Day 1: Thermal inkjet press takes center stage

My plane touched down at 11:30am in Düsseldorf and I decided that I felt good enough to go straight to Messe Düsseldorf (this is the name of the exposition center where DRUPA is held) despite the fact that I had almost no sleep and it was actually 5:30am for me … I was feeling a second wind coming on. Once I got my bags I went about finding my way to the show.

There was a DRUPA information booth in the airport and the attendant was very helpful in directing me to the underground railway to the Messe. After a cup of coffee (a good one, too) I was on the platform and shortly thereafter arrived at DRUPA at about 12:30pm. Wow, the place was mobbed with people on a Saturday afternoon!

I selected digital printing as the first order of business because I knew from the pre-DRUPA literature I had been receiving that this was an important area of development. According to the directory there are 55 exhibitors with digital printing presses. The term “press” is being used very loosely here. In fact, that is one of the problems with technological development, printing or otherwise: the advancements are stressing the concepts and words that we have used historically.

Broadly, I would define digital printing presses as printing machines that are capable of (1) accepting a digital file directly into the system and (2) producing full color pages. These systems can be categorized into three groups:
1. Offset lithographic presses that digitally image plates on press
2. Toner-based printing presses (similar to office color laser printers)
3. Inkjet-based printing presses (similar to desktop inkjet printers)

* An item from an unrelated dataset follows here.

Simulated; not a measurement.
{"formula": "Pb2CrF6", "space_group": "P-1", "property": "effective masses", "method": {"name": "r²SCAN+U without spin–orbit coupling or phonons, as the bare bands' conductivity masses, averaged over each edge's carriers at 300 K", "program": "The DFT code and BoltzTraP2 26.3.1"}, "notes": ["A carrier's mass is the harmonic mean over directions.", "The distance to the next band is the least at one k-point, among the states within 0.1 eV of the edge.", "Spin–orbit coupling on its heavy atoms can change the masses markedly.", "The moments are held in their order, which a real crystal may have lost at 300 K. Another order, even of nearly the same energy, can halve or double a heavy mass.", "Values are capped at 50 mₑ. A heavier mass is only rough, and the interpolation's noise can make it far too light.", "These masses can depend strongly on the U, and with the same U two codes differed by a quarter in one of our tests. Real carriers in such a crystal may hop as small polarons, which are left out.", "The remaining notes are on the crystal's structure and ground state.", "In our tests on five chlorides and bromides, the gap in r²SCAN with a U was up to 1.5 eV too narrow. We have tested no fluoride, whose gap may be several eV too narrow.", "With spin–orbit coupling a gap in r²SCAN+U is usually too narrow, so it needn't be nearer the real one than the gap without.", "r²SCAN+U can choose the wrong magnetic order, or give one to a crystal that really has none."], "caution": "Some of these results are doubtful; see the notes after them.", "values": {"electron_mass_mₑ": 1.4, "electron_masses_by_direction_mₑ": {"at 21° from the normal to the ac plane": 1.1, "at 15° from the normal to the bc plane": 1.2, "at 14° from c": 2.2}, "electron_density_of_states_mass_mₑ": 2.4, "effective_density_of_conduction_states_at_300_K_per_cm3": 9.2e+19, "distance_to_the_next_conduction_band_of_its_spin_eV": 0.22, "hole_mass_mₑ": "over 50", "hole_masses_by_direction_mₑ": {"at 21° from [10−1]": 30, "across that direction": "over 50"}, "hole_density_of_states_mass_mₑ": 21, "effective_density_of_valence_states_at_300_K_per_cm3": 2.4e+21, "distance_to_the_next_valence_band_of_its_spin_eV": 0.52}, "structure": {"cell": {"a": 4.022, "b": 5.876, "c": 6.197, "alpha": 116.44, "beta": 91.97, "gamma": 90.02}, "sites": [["Pb", "2i", 0.2633, 0.3339, 0.6615], ["Cr", "1a", 0, 0, 0], ["F", "2i", 0.2149, 0.3369, 0.0975], ["F", "2i", 0.2255, 0.9383, 0.2601], ["F", "2i", 0.2458, 0.7, 0.5861]], "relaxed_in": "r²SCAN+U (U = 1 eV on Cr)", "starting_structure": "a calculated one from the Alexandria database"}, "ground_state": {"method": "r²SCAN+U", "program": "dft", "energy_above_hull_meV_per_atom": 55, "magnetic_order": "antiferromagnetic"}, "notes_on_the_results": {"notes": ["Holes: 30.2 mₑ at 21° from [10−1] and 120 across that direction, with a harmonic mean of 60. Their density-of-states mass, with all bands and valleys, is 20.8 mₑ. At the edge's own wavevector, the next band of its spin lies 0.55 eV lower. Among the states within 0.1 eV of the edge, that vertical distance falls to about 0.52 eV.", "The magnetic cell is twice as large as the crystal's primitive cell. That folds the bands, so the next band can be the same one, brought from another wavevector."], "on_the_method": {"known_error": "We have no test on magnets or on bands as narrow as its holes', whose masses depend strongly on the functional and the U, and whose real carriers often hop as small polarons."}}, "run_times": {"this_property": ["r²SCAN+U single point with band energies, 5 runs (18 atoms, 150 k-points, spin-polarised): from 41 s (bands at 106 k-points) to 1.9 min (bands at 320 k-points) on 16 vCPUs (Intel Xeon), summing to 5.6 min.", "BoltzTraP2, band interpolation and Boltzmann transport (18 atoms, 6 bands, 632 irreducible k-points): 11 s on 4 vCPUs (AMD EPYC).", "Together these used 90 vCPU-minutes."]}}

I decided to focus on the last of these as this is the technology that is the newest and is showing significant advancements … I must say I wasn’t disappointed. The DRUPA directory lists 57 exhibitors of what they categorize as “ink jet printing systems.” This didn’t really help me very much, so I went looking and I found what I would call inkjet printing presses at the following booths:
1. Hewlett-Packard
2. Agfa
3. Kodak
4. FujiFilm
5. Screen USA

The most striking thing about this list is that the latest and most exciting area of development in the process of putting ink-on-paper does not include any of the traditional manufacturers of lithographic press equipment. Where is Heidelberg, KBA, Komori, Mitsubishi, etc.? I don’t have an answer to this question yet … but I will find out.

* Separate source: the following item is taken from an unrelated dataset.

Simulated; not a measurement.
{"formula": "WPdPt6", "space_group": "P4/mmm", "property": "orbital make-up of the electronic states", "method": {"name": "r²SCAN, with Löwdin's projections of the states", "program": "our DFT code", "known_error": "In our tests on 61 crystals, our DFT code and VASP agreed within 0.05 eV on a centre and 1 point on a share nine times in ten, but another choice of orbitals often changes a share by 10 to 60% of itself, and typically moves a centre by 0.1 eV, or by 0.3 for an early metal's d and 0.7 for a metal's p."}, "notes": ["Our DFT code projects the states on free atoms' orbitals, made orthogonal by Löwdin's method, and our own script averages over energy, so counts and shares are approximate.", "A shell's centre is the mean energy of the middle 80% of its filled states, over all its element's atoms, and its marks are the means around their 10% and 90% points. Its count includes its share of the bonds, so a formally empty shell has one too.", "Energies are from the Fermi level, and states are counted down to −12 eV, or −17 for W 5d. A shell may have gaps between its marks, so its centre is a mean and needn't be a level. Weight in a distant band can pull a mark far out, and the centre too.", "Densities of states are of both spins, and are converged to about 5%, except beside narrow peaks and in dips. Those at the Fermi level are averaged over about 0.1 eV, so beside a steep edge they take in its tail.", "The rest of the states lies in shells that aren't named, such as most elements' outer s, or in no orbital, as between the atoms. Most metals' empty p shells aren't projected on, so their neighbours' counts and shares take in part of that weight.", "These states are calculated without spin–orbit coupling, which would split Pt 5d and W 5d."], "structure": {"cell": {"a": 3.94, "c": 7.839}, "sites": [["W", "1a", 0, 0, 0], ["Pd", "1b", 0, 0, 0.5], ["Pt", "1c", 0.5, 0.5, 0], ["Pt", "1d", 0.5, 0.5, 0.5], ["Pt", "4i", 0, 0.5, 0.2411]], "relaxed_in": "r²SCAN", "starting_structure": "a calculated one from the Alexandria database"}, "values": {"filled_shells": {"W 5d": {"electrons_per_atom": 4.7, "centre_eV": -4.07, "lower_mark_eV": -6.9, "upper_mark_eV": -0.8}, "Pd 4d": {"electrons_per_atom": 9.3, "centre_eV": -2.55, "lower_mark_eV": -5.2, "upper_mark_eV": -0.7}, "Pt 5d": {"electrons_per_atom": 8.9, "centre_eV": -3.74, "lower_mark_eV": -6.4, "upper_mark_eV": -0.9}}, "states_at_the_fermi_level_per_eV_per_atom": 0.75, "mean_states_per_eV_per_atom_in_ranges_from_the_fermi_level": {"−1.5 to 0 eV": 1.07, "−0.3 to 0 eV": 1.01, "0 to 0.3 eV": 0.66, "0 to 1.5 eV": 0.73}, "shares_at_the_fermi_level_percent": {"Pt 5d": 71, "Pd 4d": 12, "W 5d": 11, "the rest": 7}, "states_at_the_fermi_level_per_eV_per_atom_of_its_element": {"W 5d": 0.63, "Pd 4d": 0.71, "Pt 5d": 0.7}}, "ground_state": {"method": "r²SCAN", "program": "our DFT code", "energy_above_hull_meV_per_atom": 5, "magnetic_order": "none"}, "notes_on_the_results": {"notes": ["Within 1.5 eV of the Fermi level the density of states, per eV and atom and averaged over about 0.1 eV, is highest (1.24) at −1.05 eV. Within 1.5 eV of the Fermi level it is lowest (0.52) at +0.55 eV."]}, "run_times": {"this_property": ["Our DFT code, r²SCAN single point with density of states (8 atoms, 405 k-points, 2,601-point k-mesh for the density of states): 15 s on 16 vCPUs (AMD EPYC)."]}}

By far, the most important piece of equipment at DRUPA is HP’s Inkjet Web Press. This is a thermal inkjet device that, according to the product literature, “enables fast, four-color double-sided printing at 600 dpi with speeds of up to 400 feet per minute and inline process control. With roll-to-roll production at widths of up to 30 inches you can get high speed, high volume color print production in quantities up to 70 million per month.”

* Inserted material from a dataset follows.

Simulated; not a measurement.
{"formula": "Ag4BrF3", "space_group": "Cmmm", "property": "Bader charges", "method": {"name": "r²SCAN, with Bader's analysis of the density", "program": "our DFT code", "known_error": "In our tests on over 100 crystals, our DFT code's and VASP's mean charges of an element differed by 0.01 e in the median, and by about 0.3 e at most, in perchlorates, where our DFT code's match a calculation with all the electrons."}, "notes": ["A Bader charge is not an oxidation state: in a salt it's usually smaller, and in an alloy it also counts how the atoms share the space.", "Our own script averages the atoms' charges, and gives any maximum of the density on a bond between two like atoms of a non-metal or metalloid to those atoms.", "Electrons between the atoms, as in an electride, count as an atom's unless the density has a maximum there.", "The remaining notes are on the crystal's structure and ground state.", "r²SCAN puts Cu's and Ag's filled d levels too high, so such a compound's gap is typically 1 to 2 eV too narrow, and can close."], "structure": {"cell": {"a": 6.872, "b": 10.062, "c": 3.894}, "sites": [["Ag", "4g", 0.2169, 0, 0], ["Ag", "4j", 0, 0.2348, 0.5], ["Br", "2c", 0.5, 0, 0.5], ["F", "2d", 0, 0, 0.5], ["F", "4e", 0.25, 0.25, 0]], "relaxed_in": "r²SCAN", "starting_structure": "a calculated one from the Alexandria database"}, "values": {"mean_charges_e": {"Ag": 0.68, "Br": -0.44, "F": -0.76}, "mean_basin_volumes_Å3": {"Ag": 18.2, "Br": 24.3, "F": 12.5}}, "ground_state": {"method": "r²SCAN", "program": "our DFT code", "energy_above_hull_meV_per_atom": 36, "magnetic_order": "none"}, "run_times": {"this_property": ["Our DFT code, r²SCAN single point with Bader charges (8 atoms, 672 k-points): 34 s on 4 vCPUs (Intel Xeon)."]}}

Now this is something entirely new. This machine is capable of a continuous stream of variable copy in a web press-like configuration. The implications of this machine for printing and publishing are significant. According to Andy Tribute, an industry expert: “The HP Inkjet Web Press is a ‘transition press.’ By that I mean it is a press that will be a major agent for change within the industry. It will be the first digital press that really will challenge offset color printing in areas other than short run color printing. … I think it can have the same level of market impact on offset printing as desktop publishing had on changing the structure of the prepress business in the 1980s and 1990s.”

The device is aimed at the following markets: direct mail, transaction printing, books and newspapers. Some may say that the quality isn’t there yet, that 600 dpi is not sufficient to compete with lithography. I remember a time when some said desktop publishing software couldn’t compete with phototypesetting because it lacked kerning of type. Well, desktop software is kerning type now and phototypesetting doesn’t exist any more.